Wednesday, April 11, 2007

Adapting to the Mountain Pine Beetle in Alberta

I met with a group of community leaders in Edson Alberta last night and conducted a workshop on the reality of the Mountain Pine Beetle infestation on Alberta’s forestry based communities. I am on the road this week and next in communities like Hinton, Jasper, Drayton Valley, Whitecourt and Grande Cache getting local input and insight.

I was impressed with the community spirit and realistic attitudes of the participants in Edson. The local Member of Parliament Rob Merrifield came and stayed for the evening. He was very helpful and knowledgeable and gave some of the science and public policy updates coming out of Natural Resources Canada. Nice to see another politician who "gets it" in terms of how quality representational politics should be done. I was impressed and I am no easy "sell" on politicians these days, as regular readers know.

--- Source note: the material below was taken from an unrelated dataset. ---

At the HSE06+D3(BJ) level, a sheet of Nb2Mo3S7Se3 (space group Cm) (1 layer) (remark: doubtful) shows an IP of 6.34 eV.

According to PBEsol, Ti5NbAl6 (space group Immm) has a heat of formation of -0.40 eV per atom.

It looks like on the Alberta side of the issue the early indications are an 80% kill rate above the snow level from this winter. The bad news is about a 50-60% survival rate under the snow - and we had lots of snow in the forest this year.

Prevention is not possible. Mitigation efforts can only buy us time to adapt. Adaptation is the key. The impact is going to be huge on the environment, the economy and the forest related communities. Complex and challenging are key concepts that people are grasping and what to do and how to do it are the big questions around adaptation.

This MPB adaptation planning and execution is going to be one of the largest ecological, economic and social issues facing Alberta in the next few years. It is going to impact and engage all orders of government, all aspects of business and industry, every possible environmental element of air, land, water, biodiversity, habitat, just to name a few. As for community and society, the changes there are going to be dramatic as well.

This challange is complex enough that it is going to demand a true collaboration that is top down and bottom up at the same time. We have time to adapt provided we don't squander it. Bickering over if the science of climate change is real or not is a waste of this precious time.

I will give some links in future postings if readers want to keep on top of the developments in mitigation and adaptation to the new climate change reality of the Mountain Pine Beetle in Alberta.